(Reuters) – Armed Taliban members knocked on doors in cities across Afghanistan on Wednesday, witnesses said, telling fearful residents to return to their jobs a day after the militants announced they wanted to revive the country’s battered economy.
Widespread destruction during a 20-year war between U.S.-backed government forces and the Taliban, the drop in local spending due to departing foreign troops, a tumbling currency and lack of dollars are fueling economic crisis in the country.
In their first press conference since seizing the capital Kabul, the Taliban on Tuesday promised peace, prosperity, and appeared to depart from previous rules of banning women from work. But many people remain wary.
Wasima, 38, said she was shocked when three Taliban members with guns visited her home in the western city of Herat on Wednesday morning.

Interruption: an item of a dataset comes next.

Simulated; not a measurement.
{"formula": "MgAgSb", "space_group": "I-4c2", "property": "point defect", "of": {"defect": "interstitial Ag"}, "method": {"name": "DD-RSH-CAM supercell at one k-point, with the atoms held where r²SCAN left them after a search in PBEsol, and corrected for its size", "program": "VASP 6.6.1, with our DFT code for the band gap and the permittivities, and pydefect 0.10.1 for the correction"}, "notes": ["Charges from +3 to −1 were calculated, in a supercell of 96 atoms whose images lie 13.0 Å apart. There, at one mean-value k-point, away from Γ, VASP relaxed nine defect structures with PBEsol, and then, with r²SCAN, the best at each charge that the defect held. A relaxation stops, often at its first step in the second functional, once it is predicted to gain under 4 meV more in the first or 8 meV in the second, and that gain is counted. One that runs out of steps may have up to 50 meV left. The size correction (after Kumagai and Oba) uses a static permittivity of 31 to 32 by axis.", "Where Ag has a partly filled d or f shell, its levels are less sure, since its structures and spins come from semilocal functionals, and a hybrid too can misplace such a shell.", "Only its likeliest places were calculated, so a lower one may have been missed. Only the nearest neighbours are listed, so longer bonds may be left out.", "A shallow level's depth isn't the hybrid's own, since the model takes its mass and permittivity from the study in r²SCAN."], "caution": "Some of these results are doubtful; see the notes after them.", "structure": {"cell": {"a": 9.221, "c": 12.653}, "sites": [["Mg", "16i", 0.0276, 0.2809, 0.1133], ["Ag", "4a", 0, 0, 0.25], ["Ag", "4b", 0, 0, 0], ["Ag", "8e", 0.2801, 0.2801, 0.25], ["Sb", "16i", 0.0267, 0.2661, 0.3832]], "relaxed_in": "r²SCAN", "starting_structure": "a measured one from the Crystallography Open Database"}, "values": {"host_band_gap_eV": 0.15, "stable_charges": [1, 0], "transition_levels": [{"charges": "+1/0", "above_valence_band_eV": 0.15, "below_conduction_band_eV": 0.0, "kind": "shallow donor"}]}, "ground_state": {"method": "r²SCAN", "program": "our DFT code", "energy_above_hull_meV_per_atom": 23, "magnetic_order": "none"}, "notes_on_the_results": {"notes": ["VASP then ran DD-RSH-CAM on two of the defect's structures and on the perfect cell, with the atoms held. Those are the states that were stable in r²SCAN or might become so, with any other spin that lay lowest in PBEsol but that neither of the two could hold, and the hybrid hasn't tested any other charge. The valence-band top is the perfect cell's highest level, moved by r²SCAN's step from its k-point to the true top, and the gap of 0.2 eV is DD-RSH-CAM's by our DFT code. These values leave out spin–orbit coupling, which hardly changes the ground state's gap. DD-RSH-CAM's share of exact exchange falls from 100% at short range to 5% at long range, which is the inverse of the crystal's electronic permittivity, and is half way between at 0.4 Å.", "As the Fermi level rises through the gap, the defect's charge goes from +1 to 0. (+1/0) is shallow: no deeper state of its electron was found, and a hydrogen-like model with a calculated band mass of 0.27 free-electron masses binds it by under 0.01 eV. No negative state was found to be stable in the gap.", "Counting from the valence-band top, the study from r²SCAN's energies, in HSE06's gap of 0.3 eV, has (+1/0) shallow, under 0.01 eV from the conduction-band bottom by a hydrogen-like model.", "At a charge of +1, it has 4 Mg at 2.75 Å and 4 Sb at 2.78 Å.", "In DD-RSH-CAM some of the charge is in a band at a charge of 0, so that state is left out.", "These further numbers aren't settled. A state at a charge of 0 isn't counted, since some of the charge is in a band. If it is counted, then by DD-RSH-CAM's own states, at +1 and 0, (+1/0) lies 0.22 eV inside the conduction band. The energy of so spread an electron depends on the cell. At its one k-point, the perfect crystal's lowest empty level lies 0.38 eV above the conduction-band bottom, and the electron gains up to 0.07 eV by exchange with itself.", "Another form of this crystal is 3 meV per atom lower, so this one may be unstable to a distortion that this supercell can't hold.", "The remaining notes are on the crystal's structure and ground state.", "In r²SCAN, a gap as narrow as this crystal's is often half the real one, or less."], "on_the_method": {"known_error": "This sort of defect wasn't checked systematically, but donors' levels deeper than 0.1 eV were 0.4 eV from measured ones on average, and anion vacancies' 0.2 eV."}}, "run_times": {"this_property": ["Our DFT code, r²SCAN DFPT permittivity and Born charges with their ground state (24 atoms, 75 k-points, 8×8×8 k-mesh for the density and further k-points of its own for the field's response): 20 min on 16 vCPUs (Intel Xeon).", "Our DFT code, RPA@r²SCAN dielectric matrix at one q-point with its ground state (24 atoms, 1 k-point, 2,244 empty bands, 100 eV screening cutoff): 3.8 min on 16 vCPUs (Intel Xeon).", "Our DFT code, DD-RSH-CAM single point (24 atoms, 3×3×3 k-mesh): 4.5 min on 16 vCPUs (Intel Xeon).", "Our DFT code, DD-RSH-CAM's screened stand-in single point with band energies, 3 runs (24 atoms, 3×3×3 k-mesh): from 1.9 min (bands at 4 k-points) to 16 min (bands at 10 k-points) on 32 vCPUs, summing to 21 min.", "Our DFT code, r²SCAN single point (24 atoms, 16 k-points): 24 s on 4 vCPUs (Intel Xeon).", "Our DFT code, HSE06 single point with band energies, 3 runs (24 atoms, 3×3×3 k-mesh): from 3.2 min (bands at 4 k-points) to 5.4 min (bands at 10 k-points) on 32 vCPUs (Intel Xeon), summing to 14 min.", "Our DFT code, r²SCAN single point with band energies (24 atoms, 75 k-points, bands at 4 k-points): 71 s on 4 vCPUs (Intel Xeon).", "Our DFT code, r²SCAN DFPT Γ-point phonons, permittivity and Born charges with their ground state (24 atoms, 75 k-points, 8×8×8 k-mesh for the density and further k-points of its own for the field's response): 21 min on 16 vCPUs (Intel Xeon).", "pydefect, finite-size charge corrections, 10 runs: 1 to 2 s each on 4 vCPUs (AMD EPYC), summing to 18 s.", "Its runs, timed or not, include those on the perfect crystal, and the semilocal search for the defect's structures."]}}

They took down her details, enquired about her job at an aid organization and her salary and told her to resume working, she said.
A dozen people told Reuters there had been unannounced visits from the Taliban in the past 24 hours, from the capital Kabul to Lashkar Gah in the south and northern Mazar-i-Sharif.
They did not wish to give their full names, for fear of reprisals.
As well as encouraging people to work, some said they also felt the checks were designed to intimidate and instill fear of the new leadership.
A Taliban spokesperson did not immediately respond to a request for comment on the visits.
Many businesses in the capital Kabul remain closed and large parts of the city have been deserted since the Taliban captured it on Sunday at the end of a lightning sweep across the country.
The only major traffic in the usually congested capital was at the airport, where people are trying to flee the country aboard diplomatic evacuation flights, residents said.
Seventeen people were injured in a stampede there on Wednesday, and the Taliban said they fired in the air to disperse crowds.
At Tuesday’s press conference, Taliban spokesman Zabihullah Mujahid said the Islamist movement was seeking good relations with other countries to allow economic revival and “prosperity to come out of this crisis.”
But some are skeptical of the Taliban, who during their previous rule from 1996-2001 dictated that women could not work and girls were not allowed to attend school, and imposed punishments such as public stoning.
Presenter Shabnam Dawran said in a video shared on Twitter on Wednesday that she was turned away from her job on Afghanistan’s state-owned Radio Television Afghanistan.
“They told me that the regime has changed. You are not allowed, go home,” she said.
The Taliban and the news organization did not immediately comment on the incident.
Wasima, who watched the Taliban’s news briefing with her two daughters, said she feared that opportunities for women would diminish under the Taliban, even if they were now urging her back to work.
“The Taliban say women should work but I know for a fact that opportunities will shrink,” she said.